Concerning the disappearance and presumed death of Lecha and Ibragim Betayev
The Court has already found it established that the applicants’ sons must be presumed dead following their unacknowledged arrest by State servicemen and that their deaths can be attributed to the State. Since no justification had been advanced for the use of lethal force by State agents, there had been a violation of Article 2.
Concerning the alleged inadequacy of the investigation of the kidnapping
The Court noted that the investigation had been suspended and resumed a number of times and that for a period of more than two years no proceedings had been pending. Furthermore, the effectiveness of the investigation had already been undermined in its early stages by the authorities’ failure to take necessary and urgent investigative measures. In the light of these circumstances, the authorities had failed to carry out an effective criminal investigation into the disappearance of Lecha and Ibragim Betayev, in further violation of Article 2.
The applicants were the parents of the two disappeared men. For more than three years they had not had any news of their sons. During this period they had applied to various official bodies with enquiries about their sons, both in writing and in person. Despite their requests, the applicants had never received any plausible explanation or information as to what became of Lecha and Ibragim Betayev following their kidnapping.
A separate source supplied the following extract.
Relaxed structures from a DFT study of a free-standing (111) film of 5 cation layers cut from polar orthorhombic (Pca21) Hf0.5Zr0.5O2; polar axis c, Hf and Zr in alternate planes, with 1 × (O replaced by 2 Cl) on each face per 45 Å² cell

The responses received by the applicants mostly denied that the State had been responsible for their abduction or simply informed them that an investigation was ongoing. In view of these circumstances, the Court found that the applicants had suffered, and continued to suffer, distress and anguish as a result of the disappearance of their sons and their inability to find out what had happened to them. The manner in which their complaints had been dealt with by the authorities had to be considered to constitute inhuman treatment, in violation of Article 3.
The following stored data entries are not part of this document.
Relaxed structures: GaAlNAs

In GaAlNAs, one Ga atom in 8 (4-fold site) was replaced by Si or Fe. All runs used one cell of 32 atoms, in which the atoms and the lattice relaxed.

Si substituting for Ga (4-fold site) in GaAlNAs (P3m1), 1 in 8, relaxed in PBEsol (VASP):
{"group": "P3m1", "cell": {"a": 7.128, "c": 11.765}, "sites": [["Al", "1a", 0, 0, 0.9457], ["Al", "1c", "2/3", "1/3", 0.7481], ["Al", "3d", 0.1667, 0.3334, 0.75], ["Al", "3d", 0.5045, 0.009, 0.9494], ["As", "1a", 0, 0, 0.341], ["As", "1c", "2/3", "1/3", 0.0576], ["As", "3d", 0.0046, 0.5023, 0.3351], ["As", "3d", 0.167, 0.334, 0.0378], ["Ga", "1a", 0, 0, 0.5514], ["Ga", "3d", 0.0007, 0.5003, 0.5489], ["Ga", "3d", 0.162, 0.3241, 0.2414], ["N", "1a", 0, 0, 0.7856], ["N", "1c", "2/3", "1/3", 0.5878], ["N", "3d", 0.1675, 0.335, 0.5898], ["N", "3d", 0.5018, 0.0036, 0.7889], ["Si", "1c", "2/3", "1/3", 0.2588]]}

Fe substituting for Ga (4-fold site) in GaAlNAs (P3m1), 1 in 8, spin-polarized, relaxed in PBEsol (VASP):
{"group": "P3m1", "cell": {"a": 6.962, "c": 12.022}, "sites": [["Al", "1a", 0, 0, 0.9473], ["Al", "1c", "2/3", "1/3", 0.7471], ["Al", "3d", 0.1666, 0.3333, 0.7479], ["Al", "3d", 0.5045, 0.009, 0.9451], ["As", "1a", 0, 0, 0.3391], ["As", "1c", "2/3", "1/3", 0.0538], ["As", "3d", 0.1685, 0.337, 0.044], ["As", "3d", 0.5126, 0.0251, 0.3408], ["Fe", "1c", "2/3", "1/3", 0.2424], ["Ga", "1a", 0, 0, 0.5454], ["Ga", "3d", 0.0013, 0.5006, 0.546], ["Ga", "3d", 0.1697, 0.3394, 0.245], ["N", "1a", 0, 0, 0.7901], ["N", "1c", "2/3", "1/3", 0.5906], ["N", "3d", 0.0007, 0.5003, 0.7882], ["N", "3d", 0.1661, 0.3321, 0.5911]]}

The Court found that Lecha and Ibragim Betayev had been held in unacknowledged detention without any of the safeguards contained in Article 5. This constituted a particularly grave violation of the right to liberty and security enshrined in Article 5.
The Court noted that the servicemen had not shown the applicants a search warrant. It appeared that no search warrant had been drawn up at all, either before or after the events in question. In sum, the search of the applicant’s home had been carried out without any, or any proper, authorisation or safeguards. Accordingly, there had been an interference with the applicants’ right to respect for their home. In the absence of any reference on behalf of the Government to the lawfulness and proportionality of that measure, there had been a violation of the applicants’ right to respect for their home guaranteed by Article 8.
Article 13 in conjunction with Articles 2 and 8
In circumstances where, as here, the criminal investigation into the disappearance of two persons had been ineffective and the effectiveness of any other remedy that may have existed, including the civil remedies suggested by the Government, had consequently been undermined, the State had. failed in its obligation under Article 13. There had therefore been a violation of Article 13 in conjunction with Article 2.
Nor had the Government pointed to any avenue of redress which the applicants could have used to vindicate their right to respect for their home. They had thus failed to show that any remedies existed in respect of the unlawful search in issue. There had therefore been a violation of Article 13 in conjunction with Article 8.
The Court held unanimously that no separate issues arose under Article 8 regarding the applicants’ right to respect for their family or under Article 13 in respect of the alleged violations of Articles 3 and 5.